Your description leaves out too much.   If K can be calculated from i, that would be a change in the right direction.

Ajay,

Tim is right, you might get faster/better answer if asking on the right forum (like "Threading on Intel® Parallel Architectures", or Intel Fortran compiler forum, or general OpenMP forun on openmp.org), as your question is not related to Intel Open Source OpenMP library.

As to the subject of your question, you may want to try atomic synchronization of all accesses to K in parallel region, like:

!$OMP atomic read
j = K
...
!$OMP atomic update
K = K+1

Regards,
Andrey

Thank you, I will post it in the fortran section.

Andrey,

I just tried this within the do loop and it throws me error on both read and update lines, saying it was expecting end of statement. 

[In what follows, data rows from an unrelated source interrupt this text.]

Output of a DFT surrogate for materials that may not exist (not simulated directly).

We ran ML-r²SCAN on KNi(SiO3)F (#3) (remark: without LO-TO splitting) and found that its highest zone-center phonon frequency is 1024 cm-1.

We ran ML-r²SCAN on MgSrCr2O8 (magnesium strontium chromium oxide) (#148) (remark: without LO-TO splitting) and found that its highest zone-center phonon frequency is 995 cm-1.

When Na3DyCl6 (sodium dysprosium chloride) (#14) is calculated with ML-r2SCAN+rVV10 (remark: without LO-TO splitting), the highest zone-center phonon frequency is 281 cm-1.

When the Sc-Pt compound ScPt (#63) is calculated with ML-r²SCAN (remark: without LO-TO splitting), the highest zone-center phonon frequency is 235 cm-1.

When Ni2TeO4 (#15) is calculated with ML-r²SCAN (remark: without LO-TO splitting), the highest zone-center phonon frequency is 682 cm-1.

When the Nb-Ir compound Nb2Ir7 (#147) is calculated with ML-r²SCAN (remark: without LO-TO splitting), the highest zone-center phonon frequency is 220 cm-1.

When Cs2GdWO4(PO4) (#73) is calculated with ML-r²SCAN (remark: without LO-TO splitting), the highest zone-center phonon frequency is 1111 cm-1.

When La2MgWO6 (lanthanum magnesium tungsten oxide) (#2) is calculated with ML-r2SCAN+U (remark: without LO-TO splitting), the highest zone-center phonon frequency is 721 cm-1.

We ran ML-r²SCAN on P5H2N4F11 (#43) (remark: without LO-TO splitting) and found that its highest zone-center phonon frequency is 2557 cm-1.

We ran ML-r²SCAN on Am6W4N3O15 (#167) (remark: without LO-TO splitting) and found that its highest zone-center phonon frequency is 856 cm-1.

When SrAgF4 (strontium silver fluoride) (#140) is calculated with ML-r²SCAN (remark: without LO-TO splitting), the highest zone-center phonon frequency is 446 cm-1.

We ran ML-r²SCAN on BaMg3(P2O7)2 (#146) (remark: without LO-TO splitting) and found that its highest zone-center phonon frequency is 1182 cm-1.

When the Sc-Cu-Al compound Sc4CuAl3 (#123) is calculated with ML-r²SCAN (remark: without LO-TO splitting), the highest zone-center phonon frequency is 307 cm-1.

We ran ML-PBE0 on Sr3Li2Ga2O7 (strontium lithium gallium oxide) (#127) (remark: without LO-TO splitting) and found that its highest zone-center phonon frequency is 778 cm-1.

We ran ML-r2SCAN+U on LaY2As3O12 (#88) (remark: without LO-TO splitting) and found that its highest zone-center phonon frequency is 846 cm-1.

When ordered MgTe0.75S0.25 (#25) is calculated with ML-PBEsol+U (remark: without LO-TO splitting), the highest zone-center phonon frequency is 319 cm-1.

When Cu2MnGeS4 (Pmn21) is calculated with ML-r²SCAN (remark: without LO-TO splitting), the highest zone-center phonon frequency is 382 cm-1.

When CoMn2S4 (cobalt manganese sulfide) (#74) is calculated with ML-r2SCAN+rVV10 (remark: without LO-TO splitting), the highest zone-center phonon frequency is 366 cm-1.

When TmCrCu2O9 (thulium chromium copper oxide) (#2) is calculated with ML-r²SCAN (remark: without LO-TO splitting), the highest zone-center phonon frequency is 1168 cm-1.

When CsTbBeSe3 (cesium terbium beryllium selenide) (#63) is calculated with ML-r²SCAN (remark: without LO-TO splitting), the highest zone-center phonon frequency is 507 cm-1.

When In7RhGeO8 (F-43m) is calculated with ML-r²SCAN (remark: without LO-TO splitting), the highest zone-center phonon frequency is 683 cm-1.

When RbBaCaH3S (P4/nmm) is calculated with ML-B3LYP (remark: without LO-TO splitting), the highest zone-center phonon frequency is 1032 cm-1.

When ScGaTiO5 (scandium gallium titanium oxide) (#38) is calculated with ML-r²SCAN (remark: without LO-TO splitting), the highest zone-center phonon frequency is 797 cm-1.

When tetragonal ZnP2 is calculated with ML-r²SCAN (remark: without LO-TO splitting), the highest zone-center phonon frequency is 480 cm-1.

We ran ML-r2SCAN+rVV10 on ordered MgSe0.0625S0.9375 (#217) (remark: without LO-TO splitting) and found that its highest zone-center phonon frequency is 378 cm-1.

We ran ML-r²SCAN on Al2HfO5 (aluminum hafnium oxide) (#5) (remark: without LO-TO splitting) and found that its highest zone-center phonon frequency is 837 cm-1.

We ran ML-r²SCAN on LiAlSb4O8 (#117) (remark: without LO-TO splitting) and found that its highest zone-center phonon frequency is 829 cm-1.

We ran ML-r²SCAN on the Mg-Ga compound MgGa4 (#129) (remark: without LO-TO splitting) and found that its highest zone-center phonon frequency is 242 cm-1.

When Na10C4SeCl3O9 (#2) is calculated with ML-r²SCAN (remark: without LO-TO splitting), the highest zone-center phonon frequency is 1762 cm-1.

We ran ML-r2SCAN+rVV10 on Bi2TeS2 (R-3m) (remark: without LO-TO splitting) and found that its highest zone-center phonon frequency is 240 cm-1.

When Sc5HfTaN8 (scandium hafnium tantalum nitride) (#71) is calculated with ML-r²SCAN (remark: without LO-TO splitting), the highest zone-center phonon frequency is 715 cm-1.

We ran ML-r2SCAN+U on GdMo16O44 (gadolinium molybdenum oxide) (#1) (remark: without LO-TO splitting) and found that its highest zone-center phonon frequency is 984 cm-1.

Also, does ensuring atomicity multithread the code? I mean I hope all the threads wont be waiting for the update, in that case I wont achieve the desired effect.

Tim,

Unfortunately I cant make it change with i. The do function is actually something of this sort
do i,array(K)

Thanks
Ajay

Ajay,

Looks like you are using not the latest compiler.  In this case you can try to not use atomic for read (on x86 architecture the read is usually atomic anyway, unless you have weird data alignment), and skip the "update" keyword at atomic increment.

Regards,
Andrey

Forgot to comment on the scaling. Indeed the atomic operation ensures exclusive assess to the memory and thus impacts scaling of the application. But this impact should be very small because the atomic is implemented in hardware, so it is the "fastest" synchronization construct. You can also achive exclusive access using locks or critical sections, but with much bigger impact on the application scalability.